Suppose each of 100 professors in a large mathematics department picks at random one of 200 courses. What is the probability that at least two professors pick the same course?
The answer given in 1 - 6.6 x 10^-14. I'm pretty sure you can get this answer by 1-(200!/100! * 1/(200 ^ 100)), but I'm having trouble understanding the basic concepts behind getting the answer.
I don't fully understand why the total possible outcomes would be 200^100 instead of 100^200, if not all courses could possibly be picked by at least one of the professors.
And finally, I don't understand how 200!/100! would be the possible outcomes of no courses being chosen by at least two professors.
Please illuminate me! I'm clearly missing a link.
The total number of ways in which you can assign courses to the professors is $200^{100}$.
The first professor can get any of the 200 courses (200 ways), same for the second (200 ways) and so on. The total number of ways this can happen is thus:
$200 * 200 * 200 ... * 200 (100 times) = 200 ^ {100}$.
Now we want cases where they pick unique courses.
This would be $P(200, 100)$.
Which is nothing but 200 * 199 * ... * 101.
Think about this in this way: you make 200 chits with one course code on each chit, go to Prof. 1, he picks a chit (200 ways), the next Prof. picks a chit (199 ways) and so on.
In the earlier case, each Prof. picks a chit and puts it back in the basket.
P(unique assignment) = $\frac{P(200, 100)}{200^{100}}$.
Thus, required probability = 1 - P(unique assignment)
━━━━━━━━
**Work to complete:** In the course-picking probability thread, list every count of ways the reply gives for a single professor's pick, naming the professor each count belongs to. The reply begins "The total number of ways in which you can assign courses".

**Collected material:**
━━━━━━━━
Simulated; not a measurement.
{"formula": "Sr2AuP2", "space_group": "C2/m", "property": "band gap", "method": {"name": "HSE06, without phonons or spin–orbit coupling, but for the values that name the coupling", "program": "dft", "known_error": "In our tests HSE06 closed several narrow gaps, of up to 0.3 eV, and an optical one of 0.75 eV. A zero can also be false where the real crystal has a lower symmetry."}, "notes": ["The change that spin–orbit coupling makes to the gap is from HSE06 made self-consistent with it.", "A gap that the coupling opens usually lies between inverted bands."], "values": {"band_gap_eV": 0.0, "band_gap_with_spin_orbit_eV": 0.12}, "structure": {"cell": {"a": 11.299, "b": 4.291, "c": 10.704, "beta": 110.65}, "sites": [["Sr", "4i", 0.0881, 0, 0.4065], ["Sr", "4i", 0.2977, 0, 0.8504], ["Au", "4i", 0.4297, 0, 0.1787], ["P", "4i", 0.0467, 0, 0.923], ["P", "4i", 0.3387, 0, 0.3596]], "relaxed_in": "r²SCAN+rVV10", "starting_structure": "a calculated one from the Alexandria database"}, "ground_state": {"method": "r²SCAN+rVV10", "program": "dft", "energy_above_hull_meV_per_atom": 71, "band_gap_eV": 0.0, "band_gap_with_spin_orbit_eV": 0.0, "magnetic_order": "none"}, "notes_on_the_results": {"notes": ["The bands touch, cross or nearly do, so any gap is under 0.05 eV.", "The band edges aren't followed once the gap has closed, so how far the bands overlap or have crossed is unknown."]}, "run_times": {"this_property": ["HSE06 single point with band energies (10 atoms, 100 k-points, bands at 4 k-points): 28 s on 16 vCPUs (AMD EPYC).", "HSE06+SOC single point with band energies, 2 runs (10 atoms, 100 k-points): 1.9 min (bands at 1 k-point) and 2.2 min (bands at 5 k-points) on 32 vCPUs (AMD EPYC).", "Together these used 2.3 vCPU-hours."]}}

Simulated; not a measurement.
{"formula": "CaZn5", "space_group": "Pnma", "property": "Bader charges", "method": {"name": "r²SCAN, with Bader's analysis of the density", "program": "our DFT code", "known_error": "In our tests on over 100 crystals, our DFT code's and VASP's mean charges of an element differed by 0.01 e in the median, and by about 0.3 e at most, in perchlorates, where our DFT code's match a calculation with all the electrons."}, "notes": ["Sites are numbered by element in the order of the structure's list, and are given only where an element's atoms differ by 0.05 e or more.", "A Bader charge is not an oxidation state: in a salt it's usually smaller, and in an alloy it also counts how the atoms share the space.", "Our own script averages the atoms' charges, and gives any maximum of the density on a bond between two like atoms of a non-metal or metalloid to those atoms.", "Electrons between the atoms, as in an electride, count as an atom's unless the density has a maximum there."], "caution": "The crystal's structure or ground state is in some doubt; see the notes after the results.", "structure": {"cell": {"a": 12.825, "b": 5.112, "c": 6.496}, "sites": [["Ca", "4c", 0.0913, 0.25, 0.1612], ["Zn", "4c", 0.2804, 0.25, 0.8637], ["Zn", "4c", 0.2975, 0.25, 0.4804], ["Zn", "4c", 0.4746, 0.25, 0.9036], ["Zn", "8d", 0.1389, 0.4994, 0.6717]], "relaxed_in": "r²SCAN", "starting_structure": "a guess, made by putting other elements into another crystal's structure, and relaxing or resizing it with learned potentials"}, "values": {"mean_charges_e": {"Ca": 1.39, "Zn": -0.28}, "charges_of_unlike_sites_e": {"Zn1": -0.29, "Zn2": -0.35, "Zn3": -0.35, "Zn4": -0.2}, "mean_basin_volumes_Å3": {"Ca": 15.3, "Zn": 18.2}}, "ground_state": {"method": "r²SCAN", "program": "our DFT code", "energy_above_hull_meV_per_atom": 16, "magnetic_order": "none"}, "notes_on_the_results": {"notes": ["The remaining notes are on the crystal's structure and ground state.", "The crystal lies 16 meV per atom above another structure of this formula, one from the Materials Project in space group P6/mmm."]}, "run_times": {"this_property": ["Our DFT code, r²SCAN single point with Bader charges (24 atoms, 210 k-points): 63 s on 16 vCPUs (Intel Xeon)."]}}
━━━━━━━━
**Problem solution:**
- The first professor, when courses are assigned: 200 ways
- The second professor, when courses are assigned: 200 ways
- Prof. 1, picking a chit: 200 ways
- The next Prof., picking a chit: 199 ways